By Molly Sharlach
Santa Cruz Sentinel
PACIFIC GROVE — On a Friday afternoon at Asilomar State Beach, the receding surf left a pool packed with life in each rocky hollow. Teenage scientists arrived in rubber boots, armed with clipboards and pencils, to inventory every creature. Their records would contribute to an invaluable archive of coastal life.
They crouched down over grids made from PVC pipe and nylon string to count the organisms in a 20-inch-square plot. One girl reeled off the names of animals and plants as her partner counted.
“Feather boa kelp?”
More than mere counting exercises, the students’ seaside surveys had a broad purpose. The eight 10th-graders in Christian Reilly’s honors marine ecology class at Santa Catalina School in Monterey are among thousands of young “citizen scientists” in California who take part in the Long-Term Monitoring Program and Experiential Training for Students, or LiMPETS.
Middle- and high-school students in the program learn about the process of science while monitoring precious life along the coast. Among other creatures, the students look out for limpets, common sea snails that cling tenaciously to algal “farms” on intertidal rock faces.

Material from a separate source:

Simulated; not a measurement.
{"material": "amorphous Si₀.₆Mg₀.₄O₀.₉₇N₀.₄₂ on GaN", "family": "amorphous insulators on GaN and silicon carbide", "design": {"channel": "GaN", "host": "Si", "guest": "Mg", "share": 0.4, "nitrogen": 0.3}, "what": "one cell of amorphous Si₀.₆Mg₀.₄O₀.₉₇N₀.₄₂", "formula": "Mg21N22O52Si32", "method": "Quenched from the melt with the learned potential PET-MAD, which also gave the vibrations, and relaxed with its cell in r²SCAN (our DFT code). The gap with vibrations is from one snapshot, so its difference from the gap at rest is noisy. A gap is at Γ. It passes over one filled level for every 20 anions, and up to as many empty ones that are spread over fewer than ten atoms. The optical permittivity is from r²SCAN in VASP.", "check_against_measurements": {"summary": "Barriers for holes were compared with 18 photoemission values from three groups, mostly of simple oxides on GaN. A change of insulator within one group's values was 0.63 eV off, against 1.03 eV for predicting no change, but among the metal oxides alone it was hardly better than predicting no change. Barriers for electrons failed the same check (1.6 eV off, no better than no change), and oxynitrides, the interface's own dipole and the other properties are unchecked.", "properties": {"barrier for holes": {"bar": "missed, with an error in a change of 0.63 eV, where 0.5 was allowed and predicting no change gives 1.03", "least_change_taken_as_resolved": "0.65 eV"}}, "failed": {"barrier for electrons": "an error in a change of 1.63 eV, against a bar of 0.50 and 1.60 for predicting no change"}}, "known_limit": "Against 12 measured cases on GaN and SiC, ten of this method's conduction edges were within about 0.8 eV, as often high as low. MgO's was about 3 eV too low, and that of an oxide of Al and Ti 1.5 eV too high. So a change in the barrier for electrons between insulators was no better than predicting none.", "caveats": ["By our own rule, a cell is partly crystallised if its cations' strongest Bragg peak is over half a perfect crystal's. Glassy ones have 0.15 to 0.4 of it, and some lie between.", "The hybrid's gaps of these glasses can miss those of real films by about 2 eV either way. Silica's is 9.9 eV against a measured 8.9 (Afanas'ev and Stesmans, 2000), and MgO's barriers on GaN are 2.3 eV for holes and 0.1 for electrons, against a measured 1.2 and 2.8 (Supardan and colleagues, 2019)."], "quench_ps": 14.1, "partly_crystallised": false, "density_g_cm3": 2.63, "optical_permittivity_zz": 2.763, "gap_ev": {"r2scan": 3.804, "hse06": 4.727, "dielectric_dependent_pbe0": 6.442, "dielectric_dependent_pbe0_with_vibrations": 6.222}, "cations": {"Mg": {"anions_around": 4.476, "median_bond_angstrom": 2.082}, "Si": {"anions_around": 4.0, "median_bond_angstrom": 1.659}}, "largest_force_left_ev_angstrom": 0.045, "structure_from_learned_potential": {"lattice_angstrom": [[11.737, 0.0, 0.0], [0.0, 11.737, 0.0], [0.0, 0.0, 11.737]], "sites_fractional": [["Mg", 0.5491, 0.7265, 0.508], ["Si", 0.148, 0.0564, 0.1284], ["Si", 0.7635, 0.438, 0.6519], ["O", 0.03, 0.6561, 0.7815], ["O", 0.9063, 0.2161, 0.2477], ["O", 0.696, 0.4929, 0.0085], ["Mg", 0.1995, 0.4479, 0.2369], ["O", 0.398, 0.4695, 0.6135], ["N", 0.4838, 0.9444, 0.2287], ["O", 0.156, 0.6319, 0.224], ["Si", 0.1612, 0.2323, 0.7623], ["Si", 0.549, 0.0737, 0.1834], ["O", 0.9718, 0.6345, 0.0832], ["N", 0.2993, 0.9104, 0.5362], ["Si", 0.9833, 0.4892, 0.0611], ["Si", 0.4896, 0.5777, 0.2399], ["Mg", 0.6398, 0.6482, 0.0089], ["O", 0.3296, 0.2743, 0.9761], ["Si", 0.6861, 0.7782, 0.7653], ["O", 0.877, 0.4379, 0.7285], ["Si", 0.4284, 0.3619, 0.9432], ["Si", 0.3715, 0.9063, 0.1469], ["N", 0.1197, 0.4568, 0.0744], ["Mg", 0.1626, 0.3126, 0.9863], ["N", 0.8683, 0.0348, 0.103], ["N", 0.5827, 0.6451, 0.3303], ["O", 0.9294, 0.4804, 0.9328], ["O", 0.4875, 0.9778, 0.6501], ["Si", 0.7169, 0.1677, 0.6134], ["N", 0.7458, 0.7204, 0.1316], ["N", 0.6642, 0.1081, 0.7343], ["Si", 0.2596, 0.698, 0.2871], ["N", 0.9343, 0.8006, 0.2529], ["Si", 0.8325, 0.3312, 0.2248], ["O", 0.7749, 0.5083, 0.5329], ["Si", 0.0897, 0.0452, 0.8145], ["O", 0.0986, 0.5298, 0.6142], ["N", 0.481, 0.1939, 0.1884], ["O", 0.4243, 0.0927, 0.4633], ["O", 0.6432, 0.0552, 0.2904], ["O", 0.4988, 0.3004, 0.3967], ["Mg", 0.515, 0.555, 0.7457], ["Si", 0.9035, 0.8284, 0.5973], ["O", 0.6692, 0.4909, 0.7354], ["O", 0.7267, 0.2909, 0.1385], ["Si", 0.7047, 0.6998, 0.275], ["Mg", 0.1621, 0.9461, 0.6367], ["Si", 0.5049, 0.2001, 0.4926], ["N", 0.8133, 0.8337, 0.7115], ["Mg", 0.1614, 0.6243, 0.0586], ["Mg", 0.6211, 0.2798, 0.7989], ["Si", 0.5639, 0.0095, 0.7586], ["O", 0.8071, 0.6303, 0.345], ["O", 0.0654, 0.0493, 0.2416], ["Si", 0.587, 0.9308, 0.3296], ["O", 0.7177, 0.3072, 0.6355], ["O", 0.1753, 0.9358, 0.8072], ["O", 0.0858, 0.9658, 0.0408], ["Mg", 0.906, 0.7561, 0.8475], ["O", 0.3135, 0.3266, 0.2414], ["O", 0.8731, 0.0138, 0.3373], ["Si", 0.4503, 0.3159, 0.2555], ["Mg", 0.8531, 0.0098, 0.7287], ["O", 0.9951, 0.9262, 0.6235], ["O", 0.9032, 0.4245, 0.1523], ["O", 0.5053, 0.6383, 0.8952], ["Mg", 0.6232, 0.418, 0.3636], ["Mg", 0.9107, 0.3162, 0.861], ["N", 0.4668, 0.3744, 0.8045], ["Mg", 0.0373, 0.6872, 0.3474], ["Si", 0.9301, 0.081, 0.2296], ["N", 0.6146, 0.8918, 0.8394], ["O", 0.6046, 0.7169, 0.6706], ["O", 0.9796, 0.5277, 0.4181], ["O", 0.9735, 0.7088, 0.5712], ["Si", 0.2755, 0.7704, 0.5247], ["O", 0.3093, 0.7986, 0.207], ["Si", 0.077, 0.6648, 0.6518], ["O", 0.4716, 0.2544, 0.6136], ["Si", 0.0764, 0.451, 0.4934], ["Mg", 0.7323, 0.9143, 0.132], ["N", 0.5187, 0.4396, 0.2333], ["Si", 0.8394, 0.5097, 0.4075], ["Si", 0.682, 0.3574, 0.0181], ["O", 0.6353, 0.1542, 0.5026], ["O", 0.3889, 0.6897, 0.5317], ["Mg", 0.2938, 0.0013, 0.9194], ["O", 0.1891, 0.7435, 0.6373], ["Mg", 0.0319, 0.4825, 0.7827], ["Mg", 0.9942, 0.1801, 0.565], ["O", 0.1896, 0.4593, 0.4166], ["Mg", 0.7783, 0.5193, 0.8644], ["N", 0.1988, 0.7248, 0.4127], ["Mg", 0.7517, 0.1432, 0.023], ["O", 0.7432, 0.6903, 0.865], ["O", 0.4897, 0.6412, 0.112], ["N", 0.2863, 0.0167, 0.1117], ["O", 0.5491, 0.3213, 0.0016], ["Si", 0.849, 0.8778, 0.3429], ["O", 0.1873, 0.136, 0.8744], ["O", 0.2705, 0.2889, 0.6976], ["Si", 0.8917, 0.7412, 0.1269], ["O", 0.5294, 0.8952, 0.4538], ["O", 0.359, 0.5952, 0.2984], ["O", 0.843, 0.845, 0.4757], ["N", 0.0978, 0.1217, 0.6863], ["Si", 0.953, 0.9698, 0.0034], ["O", 0.025, 0.3315, 0.5234], ["O", 0.4702, 0.0405, 0.8663], ["N", 0.0797, 0.3268, 0.8293], ["Mg", 0.3196, 0.1962, 0.1232], ["O", 0.845, 0.1229, 0.5999], ["O", 0.1476, 0.1897, 0.0988], ["Mg", 0.3237, 0.5399, 0.4806], ["O", 0.2927, 0.6831, 0.99], ["Si", 0.4093, 0.6167, 0.992], ["O", 0.9096, 0.83, 0.0077], ["N", 0.7883, 0.3939, 0.3444], ["Si", 0.3946, 0.3496, 0.6835], ["O", 0.4335, 0.8815, 0.016], ["N", 0.9548, 0.0241, 0.8695], ["Si", 0.4256, 0.9692, 0.5267], ["Si", 0.5401, 0.9513, 0.9562], ["N", 0.7061, 0.8473, 0.3075], ["O", 0.3839, 0.481, 0.999], ["N", 0.6174, 0.0255, 0.0555], ["N", 0.7536, 0.2828, 0.9166]]}, "structure_after_r2scan": {"lattice_angstrom": [[11.761, 0.136, 0.172], [0.136, 11.75, 0.144], [0.172, 0.144, 11.652]], "sites_fractional": [["Mg", 0.5515, 0.7228, 0.5096], ["Si", 0.1464, 0.0558, 0.1289], ["Si", 0.7648, 0.4369, 0.6548], ["O", 0.0276, 0.6551, 0.7793], ["O", 0.9028, 0.2129, 0.2477], ["O", 0.693, 0.4934, 0.0112], ["Mg", 0.1965, 0.4486, 0.2363], ["O", 0.399, 0.467, 0.604], ["N", 0.4805, 0.9458, 0.2331], ["O", 0.1563, 0.6349, 0.2245], ["Si", 0.1641, 0.2314, 0.7606], ["Si", 0.5467, 0.0735, 0.1829], ["O", 0.9717, 0.6334, 0.081], ["N", 0.3007, 0.9103, 0.5353], ["Si", 0.9833, 0.4884, 0.0607], ["Si", 0.4886, 0.5763, 0.2372], ["Mg", 0.6395, 0.6506, 0.0076], ["O", 0.3287, 0.2788, 0.9781], ["Si", 0.6879, 0.7791, 0.7643], ["O", 0.8781, 0.4337, 0.7289], ["Si", 0.4264, 0.3661, 0.9431], ["Si", 0.3727, 0.9073, 0.1505], ["N", 0.1201, 0.4578, 0.0742], ["Mg", 0.162, 0.3139, 0.9856], ["N", 0.8677, 0.0337, 0.1037], ["N", 0.5815, 0.6384, 0.3268], ["O", 0.9301, 0.4798, 0.9333], ["O", 0.4843, 0.9794, 0.6537], ["Si", 0.7179, 0.1706, 0.6142], ["N", 0.7463, 0.7208, 0.129], ["N", 0.6608, 0.1098, 0.7353], ["Si", 0.2583, 0.6977, 0.2868], ["N", 0.9311, 0.7976, 0.2517], ["Si", 0.829, 0.3301, 0.2267], ["O", 0.7771, 0.5106, 0.536], ["Si", 0.0938, 0.0459, 0.8161], ["O", 0.0989, 0.53, 0.6118], ["N", 0.4782, 0.1941, 0.1861], ["O", 0.4292, 0.0941, 0.4658], ["O", 0.6391, 0.0533, 0.2894], ["O", 0.4993, 0.2986, 0.3937], ["Mg", 0.5168, 0.5562, 0.7478], ["Si", 0.9053, 0.8308, 0.5948], ["O", 0.6705, 0.4911, 0.7404], ["O", 0.7233, 0.2931, 0.1436], ["Si", 0.7029, 0.6967, 0.2729], ["Mg", 0.1616, 0.9453, 0.6365], ["Si", 0.5095, 0.1993, 0.4927], ["N", 0.8161, 0.8354, 0.7124], ["Mg", 0.1589, 0.6255, 0.0568], ["Mg", 0.6199, 0.2812, 0.8048], ["Si", 0.5621, 0.0111, 0.7583], ["O", 0.8042, 0.6273, 0.3436], ["O", 0.0606, 0.044, 0.2426], ["Si", 0.5846, 0.9293, 0.3306], ["O", 0.7165, 0.3091, 0.6373], ["O", 0.1779, 0.934, 0.8081], ["O", 0.0876, 0.9684, 0.0399], ["Mg", 0.9046, 0.7535, 0.8495], ["O", 0.3123, 0.3282, 0.2427], ["O", 0.8652, 0.0093, 0.3375], ["Si", 0.449, 0.3159, 0.2538], ["Mg", 0.8593, 0.0091, 0.7278], ["O", 0.995, 0.9285, 0.6169], ["O", 0.9012, 0.4226, 0.1525], ["O", 0.5061, 0.6416, 0.8928], ["Mg", 0.6194, 0.4222, 0.3597], ["Mg", 0.9129, 0.3122, 0.861], ["N", 0.4632, 0.379, 0.8018], ["Mg", 0.0371, 0.6893, 0.3535], ["Si", 0.9256, 0.0777, 0.2302], ["N", 0.6142, 0.8915, 0.839], ["O", 0.61, 0.7196, 0.67], ["O", 0.9784, 0.5265, 0.4164], ["O", 0.98, 0.7129, 0.5651], ["Si", 0.2776, 0.7707, 0.5234], ["O", 0.3108, 0.7986, 0.2078], ["Si", 0.0789, 0.6648, 0.6491], ["O", 0.4757, 0.2529, 0.6147], ["Si", 0.0768, 0.4521, 0.493], ["Mg", 0.7325, 0.9126, 0.1321], ["N", 0.5173, 0.4384, 0.2281], ["Si", 0.8384, 0.5069, 0.4075], ["Si", 0.6799, 0.3582, 0.0208], ["O", 0.6416, 0.1563, 0.5015], ["O", 0.3911, 0.6886, 0.5282], ["Mg", 0.2947, 0.9979, 0.9195], ["O", 0.191, 0.7414, 0.639], ["Mg", 0.0308, 0.4816, 0.7826], ["Mg", 0.9975, 0.1816, 0.5667], ["O", 0.1904, 0.4614, 0.4145], ["Mg", 0.7793, 0.5166, 0.8661], ["N", 0.1995, 0.7254, 0.4149], ["Mg", 0.7517, 0.1416, 0.0211], ["O", 0.7439, 0.689, 0.8646], ["O", 0.4878, 0.644, 0.1097], ["N", 0.2857, 0.0167, 0.1125], ["O", 0.5489, 0.3237, 0.9966], ["Si", 0.8434, 0.8736, 0.3426], ["O", 0.1906, 0.1335, 0.8736], ["O", 0.274, 0.2881, 0.6957], ["Si", 0.8916, 0.74, 0.1267], ["O", 0.5302, 0.8933, 0.4583], ["O", 0.3584, 0.5944, 0.2985], ["O", 0.8378, 0.8419, 0.4773], ["N", 0.1029, 0.1225, 0.6861], ["Si", 0.9555, 0.9699, 0.0035], ["O", 0.0274, 0.3329, 0.526], ["O", 0.4685, 0.0414, 0.8691], ["N", 0.0814, 0.3255, 0.829], ["Mg", 0.3164, 0.1979, 0.1269], ["O", 0.8477, 0.1271, 0.6017], ["O", 0.1449, 0.19, 0.1011], ["Mg", 0.3236, 0.541, 0.4754], ["O", 0.2914, 0.6881, 0.9896], ["Si", 0.409, 0.6207, 0.9914], ["O", 0.9133, 0.8311, 0.0063], ["N", 0.7862, 0.3924, 0.3485], ["Si", 0.3962, 0.3502, 0.6807], ["O", 0.439, 0.88, 0.0215], ["N", 0.9569, 0.0265, 0.8686], ["Si", 0.4259, 0.9693, 0.53], ["Si", 0.5423, 0.9515, 0.9578], ["N", 0.7026, 0.8432, 0.3077], ["O", 0.3836, 0.4854, 0.0001], ["N", 0.6176, 0.0246, 0.0544], ["N", 0.7544, 0.2842, 0.9184]]}, "run_times": ["r²SCAN and HSE06 on the channel's crystal in our DFT code (4 atoms): 11 s on 16 vCPUs (Intel Xeon).", "melt, quench and vibrations of the glass with PET-MAD, 6 runs (127 atoms): 1,802 to 2,136 s each on 4 vCPUs (AMD EPYC, Intel Xeon).", "r²SCAN relaxation of the glass in our DFT code, 6 runs (127 atoms): 93 to 500 s each on 16 vCPUs (AMD EPYC, Intel Xeon).", "levels of the glass in our DFT code, once with HSE06 and twice with dielectric-dependent PBE0, 6 runs (127 atoms): 211 to 695 s each on 16 vCPUs (AMD EPYC, Intel Xeon).", "melt and quench of the insulator on the channel with PET-MAD, 10 runs (312 atoms): 674 to 1,185 s each on 16 vCPUs (AMD EPYC, Intel Xeon).", "r²SCAN relaxation of the stack in our DFT code, 10 runs (402 atoms): 386 to 932 s each on 16 vCPUs (AMD EPYC, Intel Xeon)."]}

Following the 2007 Cosco Busan oil spill in San Francisco Bay, state and federal scientists used data from the program to gauge the damage and track the recovery of coastal ecosystems. The California Fish and Game Commission establishes baseline conditions for marine protected areas. By recording typical variations over a period of years, LiMPETS and other monitoring groups help officials determine the impacts of major disruptions, not to mention the more incremental effects of global warming and rising sea levels.
“One of the advantages of citizen science groups like LiMPETS is that the state, and even the academic institutions, don’t have the resources to do the baseline monitoring that’s really needed,” said Sonke Mastrup, executive director of the Fish and Game Commission. “These citizen groups can multiply that capacity by their involvement.”
For an accurate inventory, the Santa Catalina students set up their grids at two-meter intervals along an 18-meter line stretching from the relatively dry, sparsely populated splash zone down to the species-rich low tide area, which was gradually submerged by the rising tide over the course of the hour.